Physical Review Letters Publishes BICEP2 Paper

Physical Review Letters, the flagship journal of the American Physical Society, has now published a peer-reviewed paper reporting what the authors say might be evidence for the theory of cosmic inflation.

June 19, 2014

BICEP2 at the South Pole
Photo: Steffen Richter, Harvard University

On March 17, 2014, researchers from the Background Imaging of Cosmic Extragalactic Polarization (BICEP2) experiment announced that they had obtained evidence of cosmic inflation – the theory that after the big bang, the universe expanded by 60 orders of magnitude in about 10-35 second.   In a paper published today in Physical Review Letters, the BICEP2 team presents their data and analysis in a peer-reviewed venue. APS has made this paper open-access and free to read for all.

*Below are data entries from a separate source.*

DFT-HSE06 run on ScRbS2 (space group R-3m) finished: volume = 24 Å³/atom; vs expt.: volume = 23.98 Å³/atom (293 K, diffraction)
DFT-PBE run on Ni3Co (space group P63/mmc) finished: volume = 11 Å³/atom
DFT-PBE run on SmN (space group P63mc) finished: volume = 19 Å³/atom; vs expt.: SmN (Fm-3m): volume = 15.89 Å³/atom (diffraction)
DFT-PBE run on Ti2OS (space group P63/mmc) finished: volume = 12 Å³/atom
DFT-r2SCAN run on MnBaGe (space group P4/nmm) finished: volume = 27 Å³/atom; vs expt.: volume = 26.93 Å³/atom (diffraction)
DFT-r2SCAN run on HfTi8C (space group R3m) finished: volume = 17 Å³/atom
DFT-r2SCAN run on VMnSi (space group Pnma) finished: volume = 13 Å³/atom
r2SCAN+rVV10 run on TbRbSe2 (space group R-3m) finished: volume = 30 Å³/atom; vs expt.: volume = 30.37 Å³/atom (153 K, diffraction)
DFT-r2SCAN run on Tc2NpSi2 (space group I4/mmm) finished: volume = 17 Å³/atom
DFT-r2SCAN run on Mg6Sr4Li2N7 (space group P3m1) finished: volume = 15 Å³/atom
r2SCAN+D4 run on Ir3Bi2AsS3 (space group C2) finished: volume = 19 Å³/atom
DFT-r2SCAN run on CuSr (space group P63/mmc) finished: volume = 31 Å³/atom
DFT-PBE run on TaCsB2O6 (space group Pmn21) finished: volume = 15 Å³/atom; vs expt.: volume = 14.41 Å³/atom (diffraction)
r2SCAN+U+rVV10 run on MnSnBr4 (space group P21212) finished: volume = 30 Å³/atom
DFT-r2SCAN run on Ra2BaUO6 (space group P-1) finished: volume = 21 Å³/atom
r2SCAN+U+rVV10 run on Mn2AsBr (space group R-3m) finished: volume = 26 Å³/atom
r2SCAN+rVV10 run on Hf5Si3B (space group P63/mcm) finished: volume = 17 Å³/atom
r2SCAN+rVV10 run on OsRhSb5Se (space group P1) finished: volume = 24 Å³/atom
DFT-r2SCAN run on Zr3Hf2N6 (space group C2/m) finished: volume = 13 Å³/atom
r2SCAN+rVV10 run on BiCaCs (space group P4/nmm) finished: volume = 44 Å³/atom
PBE0 run on CsFeO2 (space group I-42d) finished: volume = 19 Å³/atom
r2SCAN+U run on MnSr4O5 (space group R-3m) finished: volume = 17 Å³/atom
DFT-r2SCAN run on Au3Ga (space group Cmcm) finished: volume = 18 Å³/atom
DFT-PBEsol run on beta-MoB2 (space group R-3m) finished: volume = 9 Å³/atom; vs expt.: MoB2 (P6/mmm): volume = 8.36 Å³/atom (diffraction)
HSEsol run on ordered Cs0.5K0.5AuCl3 (space group Cm) finished: volume = 30 Å³/atom
DFT-r2SCAN run on IrY2Si3 (space group P6/mmm) finished: volume = 19 Å³/atom
DFT-HSE06 run on β-Zn2BaP2 finished: volume = 21 Å³/atom; vs expt.: volume = 21.37 Å³/atom (diffraction)
r2SCAN+rVV10 run on CuLiS (space group P4/nmm) finished: volume = 14 Å³/atom
r2SCAN+U run on FeLi2F4 (space group P21/c) finished: volume = 12 Å³/atom
DFT-PBE run on FeNiGa (space group P63/mmc) finished: volume = 12 Å³/atom
DFT-PBE run on CoPtF6 (space group R-3) finished: volume = 13 Å³/atom; vs expt.: volume = 12.46 Å³/atom (diffraction)
DFT-r2SCAN run on Mn2GaAl (space group P4/mmm) finished: volume = 14 Å³/atom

crystal	symmetry	system	theory	remark	computed energy band gap [eV]	lab value
NaLiAu2Ge2	Imm2, no. 44	(100)-plane biaxial strain: +2.4%	GGA-PBEsol	-	0.0	-
ZrSF2	P4/mmm, no. 123	-	HSE06	-	2.1	-
Ba3WSe6	Fm-3m, no. 225	-	r²SCAN	-	0.0	-
CoPtPdMn	Pmmm, no. 47	-	LDA	not the ground state	0.0	-
NiPt	P3m1	+0.8% biaxial strain in the (11-20) plane	GGA-PBE	-	0.0	unstrained Pt0.5Ni0.5 (alloy, disordered fcc, Fm-3m): band gap = 0 eV (a metal, no gap)
InGa2AlO6	R3, no. 146	under uniaxial strain of +2% in the [0001] direction, other dimensions fixed	HSE06@PBE	-	3.9	-
NaAuClI	Pmm2, no. 25	-	PBE0@PBE	-	2.5	-
CsPbBr2I	P4/mmm, no. 123	-	GW (G0W0 from PBE)	-	2.1	-
WSeTe	Pm, no. 6	(001)-plane biaxial strain: +1%	PBE+D3(BJ)	-	0.0	-
Pb3Si5	Pmm2, no. 25	uniaxial strain ε = +0.5% along [100]	GGA-PBEsol	-	0.0	-
ordered Cd0.5Zn0.5S	P3m1, no. 156	uniaxial strain ε = -0.75% along [1-100]	WC	-	1.1	-
rutile SnO2	-	-	HSE06	-	2.4	band gap = 3.7 eV (rutile, 0 K)
In2GaAl2As5	R3m, no. 160	-	PBE0	-	1.7	-
Cr2O3	R-3c, no. 167	-	r2SCAN+rVV10	-	2.5	band gap = 3.3 eV (mostly optical)
LaYNb2O8	C2	-	WC	-	3.5	-
wurtzite ZnSe	P63mc, no. 186	-	PBE0@PBE	-	2.9	band gap = 2.8 eV (wurtzite)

DFT results

formula; symmetry; system; method; remark; γ_surf [J/m²]
S2 Te2 Y3(0 0 1) surface; C2/m; thickness t = 14.4 Å; r2SCAN meta-GGA; -; 0.39
Mn₃Ga₄ intermetallic; R3̄m; (101̄1) surface, thickness t = 3.5 Å; r2SCAN+rVV10; doubtful: it includes the strain energy of another functional's geometry; 1.36
magnesium zirconium oxide (MgZrO₃); R3̄; (101̄1) surface, thickness t = 8.8 Å; rigid-ion Morse (force field); -; 2.10
ZnO; I4/m; (110) surface, 17.4 Å film; HSEsol; doubtful: it includes the strain energy of another functional's geometry; 0.55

| formula | symmetry | system | theory | photon energy at which the absorption coefficient reaches 1 μm⁻¹ with spin-orbit coupling [eV] |
|---|---|---|---|---|
| tetragonal Hg$_6$PF$_9$Te$_4$ | I4/m | gap: HSE06, wavelength: 589, thickness: 500 | r2SCAN with spin-orbit coupling, by independent particles and with the shift to HSE06's gap, where absorption reaches 1 per μm | 3.35 |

barium copper fluoride Ba2CuF6 (space group #64), (110) slab, F-terminated, with Ba beneath by DFT (r2SCAN) -> out-of-plane displacement of outer fluorine atoms (positive away from the slab centre) -0.58 angstrom
Ba2IrIn intermetallic (space group #8) by r2SCAN+rVV10 -> distance between the nearest iridium and indium atoms 2.69 angstrom, distance between the nearest barium and iridium atoms 3.16 angstrom
Sb8Se9S3 (space group P-1), (012) surface, ending in SeS over 4 Sb, from the bulk band edges by r2SCAN+rVV10 -> conduction band minimum below the vacuum level 4.25 eV
MgAlO(PO4) (space group P21/c), (100) surface, ending in Mg over O by DFT (r2SCAN) -> out-of-plane displacement of outer magnesium atoms (positive away from the slab centre) -1.25 angstrom
α-quartz SiO2 (space group P3221), Mg on Si's site next to interstitial Cu by hybrid DFT (HSE06) (remark: Mg_Si–Cu_i(0) can rearrange into a lower defect; Mg_Si–Cu_i can rearrange into a lower defect) -> magnetic moment (q = 0) 1 μB
thorium ruthenium phosphide ThRu4P12 (space group #204), (110) slab, P-terminated, with 2 P beneath and, on the other side, terminated by 2 P, with Ru2P2 beneath by DFT (r2SCAN) -> mean specific surface energy 1.74 J/m², average tensile surface stress (τ_11 + τ_22)/2 0.2 N/m
beta-CuAgPO4, (001) slab, Cu-terminated, with 2 O beneath, from the bulk band edges by DFT (r2SCAN) -> ionization energy 6.94 eV
D023 Pd3Mn (space group #139), (101) slab, terminated by half a layer of Pd, with Mn, Pd and Pd beneath by DFT (r2SCAN) -> WF 4.35 eV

After the initial announcement, the results drew controversy.  The research team claimed they had seen a signature in the polarization of the cosmic microwave background only explicable by inflation, while other scientists said the results could be nothing more than emission from interstellar dust. In the published paper, the authors argue that dust cannot account for the results, but say that more measurements will be necessary to overcome all doubts.

In addition to the BICEP2 paper, Physical Review Letters published several theoretical analyses and a special editorial comment.  Accompanying the research papers, Physics features a Viewpoint commentary by Lawrence Krauss and a Focus article by David Lindley.

If the primordial origin of the signal is confirmed by upcoming studies, the result will be a "milestone in the history of cosmology," the editors note.  The next chapter of the story will be written when other experiments, such as the European Space Agency's PLANCK satellite, release their results later this year.